*WORK ORDER*: For the records below, say how many lines contain the string "ordered". Give no other text.

++++ DATA EXTRACT

Task: estimate the revPBE result for Fe3Si (Fm-3m).
Answer: ΔE_f -0.29 eV/atom
Experimentally, it has a formation enthalpy of -93.8 kJ/mol (298 K).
First-principles data

ZrAuB [Cmcm]
functional: r2SCAN
electronic density of states N(E_F) with SO coupling: 0.25 per eV per atom

La2PtCu5 [Cmcm]
functional: r2SCAN
electronic density of states N(E_F) with SO coupling: 0.49 per eV per atom
cohesive energy including spin-orbit coupling: 4.40 eV/atom

ordered HfGe0.5Si0.5 [Amm2]
functional: r2SCAN
electronic density of states N(E_F) with SO coupling: 0.19 per eV per atom

CaZrSb2 [R3m]
functional: r2SCAN+rVV10
electronic density of states N(E_F) with SO coupling: 0.26 per eV per atom

LaAu2GaAl [I-4m2]
functional: r2SCAN
electronic density of states N(E_F) with SO coupling: 0.43 per eV per atom

YIr2Ga2 [I4/mmm]
functional: r2SCAN
electronic density of states N(E_F) with SO coupling: 0.60 per eV per atom

Sr2RhIr3Si4 [P-4m2]
functional: r2SCAN
electronic density of states N(E_F) with SO coupling: 0.45 per eV per atom

HfNi2Zn [P63/mmc]
functional: r2SCAN
electronic density of states N(E_F) with SO coupling: 0.55 per eV per atom
cohesive energy including spin-orbit coupling: 4.60 eV/atom

Ni2CoTe2 [Ibam]
functional: r2SCAN
electronic density of states N(E_F) with SO coupling: 0.46 per eV per atom

CoNiPt [P2_1/m]
functional: r2SCAN
electronic density of states N(E_F) with SO coupling: 0.98 per eV per atom
cohesive energy including spin-orbit coupling: 4.81 eV/atom

IrSnGe [F-43m]
functional: r2SCAN
electronic density of states N(E_F) with SO coupling: 0.45 per eV per atom

W2Ru3Ir3 [Pm]
functional: r2SCAN
electronic density of states N(E_F) with SO coupling: 0.42 per eV per atom
cohesive energy including spin-orbit coupling: 6.89 eV/atom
Calculated properties

Sn2Si4C5Ge [P3m1], +1% biaxial strain in the (0001) plane by rev-vdW-DF2 => electronic density of states near the Fermi level (within about 0.4 eV) 0.169 states/eV per atom, ΔE vs. the undeformed cell 3.169 meV atom⁻¹, average in-plane normal stress (+ tensile, − compressive) 3.590 GPa
zinc-blende SiSn, uniaxial strain ∥ [111]: +1% by GW (G0W0 from PBE) => calculated bandgap energy 0.8 eV
tetragonal Sr$_{2}$ZrSnO$_{6}$ [P4/mmm, No. 123] by r2SCAN => calculated bandgap energy 3.5 eV
β-gallium monosulfide, +1.6% biaxial strain in (0001), no Poisson relaxation by PBE+D2 => calculated bandgap energy 1.3 eV [experiment: unstrained GaS (beta polytype, hexagonal, P63/mmc): band gap = 2.53 eV (300 K, photomodulated reflectance)]
trigonal Zn$_{2}$SSe [P3m1, No. 156] by PBE => volume 22 Å³/atom
trigonal Sn$_{2}$SSe$_{2}$Te [P3m1, No. 156] by PBE+D3(BJ) => formation energy from the elements -0.2 eV/atom
trigonal TaSiC$_{2}$ [P3m1, No. 156] by rev-vdW-DF2 (remark: doubtful: it includes the strain energy of another functional's geometry) => formation energy from the elements 0.0 eV/atom
monoclinic Na$_{5}$LiF$_{6}$ [C2/m, No. 12], uniaxial strain ∥ [100]: -1.5% by PBE => ΔE vs. the undeformed cell 0.803 meV atom⁻¹, uniaxial stress (+ tensile, − compressive) -1.128 GPa
monoclinic hafnium(IV) oxide, at 9 gigapascals by WC => effective mass of electrons 1.47 m₀
tetragonal MgZnO$_{2}$ [P$\bar{4}$m2, No. 115] by HSE06@PBE => calculated bandgap energy 3.6 eV [experiment: MgZnO2 (alloy, P63mc): band gap = 4.5 eV (film)]
trigonal Ge$_{2}$SbScTe$_{5}$ [P3m1, No. 156], uniaxial strain ∥ [1$\bar{1}$00]: +1% by LDA => calculated bandgap energy 0.4 eV
cubic perovskite lead metastannate [Pm$\bar{3}$m, No. 221] by r2SCAN => effective mass of electrons 0.27 m₀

Computed values

ordered Ba1.5Sr1.5SnO [R-3m], 1 + 1 superlattice by MACE-MPA-0 (machine-learned potential) → volume per atom 30.3 Å³ per atom
ordered Mo0.5W0.5O3 [P3], 1 + 1 superlattice by r²SCAN-L → volume per atom 12.2 Å³ per atom
RbBaP [F-43m] by DFT (r2SCAN) → volume per atom 39.3 Å³ per atom
Ga2SeS [P63mc] by PET-OMat-S+D3(BJ) (machine-learned potential) → volume per atom 23.0 Å³ per atom
Mo4Ir2PtAg [Pmm2] by DFT (r2SCAN) → volume per atom 15.1 Å³ per atom
Ti8CoIr [P4/m], 1 + 1 superlattice by DFT (PBEsol) → volume per atom 15.1 Å³ per atom
SrIrRhB2 [P2/c], 2 + 2 superlattice by DFT (r2SCAN) → volume per atom 15.3 Å³ per atom
TiCoB3 [Cmcm] by DFT (r2SCAN) → volume per atom 8.2 Å³ per atom
YSi2 [P6/mmm] by hybrid DFT (HSE06) → volume per atom 19.0 Å³ per atom [experiment: volume 17.53 Å³/atom (diffraction)]
NaInAs [C2/m] by DFT (PBEsol) → volume per atom 26.6 Å³ per atom
Ti3Ag3Pt2 [R-3m], 2 + 2 superlattice by DFT (PBEsol) → volume per atom 15.9 Å³ per atom
Ti6SnPb [P-3], 3 + 3 superlattice by r²SCAN+rVV10 → volume per atom 18.0 Å³ per atom
wurtzite GaAs [P63mc] by DFT (PBEsol) → volume per atom 22.7 Å³ per atom [experiment: GaAs (F-43m): volume 22.59 Å³/atom (diffraction)]
B19 WIr [Pmma] by DFT (PBEsol) → volume per atom 14.7 Å³ per atom [experiment: volume 14.78 Å³/atom (diffraction)]
ordered CaCuAs0.5Sb0.5 [Pmma] by DFT (r2SCAN) → volume per atom 21.7 Å³ per atom
NbAsP [P2/c], 2 + 2 superlattice by PET-MAD-S 1.6 (machine-learned potential) → volume per atom 17.3 Å³ per atom
MnCuCo4Sn2 [P4/mmm], 1 + 1 superlattice by hybrid DFT (HSE06) (remark: doubtful: it relaxed to a cell whose proportions differ from the given one's by over 8%) → volume per atom 14.9 Å³ per atom
Co5Pd [P-6m2] by SevenNet-l3i5 (machine-learned potential) → volume per atom 11.8 Å³ per atom
Cr2CN [C2/m], 2 + 2 superlattice by DFT (r2SCAN) → volume per atom 8.2 Å³ per atom
ZrPtNiCd [F-43m] by MACE-MPA-0 (machine-learned potential) → volume per atom 17.2 Å³ per atom
ordered TiFeIrAl0.5Ga0.5 [P-4m2], 2 + 2 superlattice by DFT (r2SCAN) → volume per atom 13.2 Å³ per atom
ZrMnGeC [P-6m2] by DFT (r2SCAN) (remark: doubtful) → volume per atom 14.3 Å³ per atom
TiNiPt2AlGa [Pmm2], 2 + 2 superlattice by DFT (PBEsol) → volume per atom 14.0 Å³ per atom
delafossite silver indium oxide [R-3m] by DFT (r2SCAN) → volume per atom 14.8 Å³ per atom [experiment: volume 14.63 Å³/atom (diffraction)]
Sr3Ca3Sn2O [P3m1], 1 + 1 superlattice by DFT (PBEsol) → volume per atom 28.3 Å³ per atom
LaAu2Sn2 [P4/nmm] by DFT (r2SCAN) → volume per atom 24.5 Å³ per atom
AgInSe2 [Pmn21] by DFT (r2SCAN) → volume per atom 28.4 Å³ per atom [experiment: AgInSe2 (I-42d): volume 27.27 Å³/atom (diffraction)]
LiCo2Si [Fm-3m] by SevenNet-0 (machine-learned potential) → volume per atom 10.3 Å³ per atom
rock-salt HgS [Fm-3m] by DFT (r2SCAN) → volume per atom 21.2 Å³ per atom [experiment: HgS (F-43m): volume 25.05 Å³/atom (diffraction)]
Pt3Au [Pm-3m] by MACE-MPA-0 (machine-learned potential) → volume per atom 16.1 Å³ per atom
VCoNiSi3 [R3m] by DFT (r2SCAN) → volume per atom 13.0 Å³ per atom
Ti3Mn3O [P-31m], 2 + 2 superlattice by MACE-MPA-0 (machine-learned potential) → volume per atom 15.7 Å³ per atom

++++++++

*WRITTEN REPLY*: 5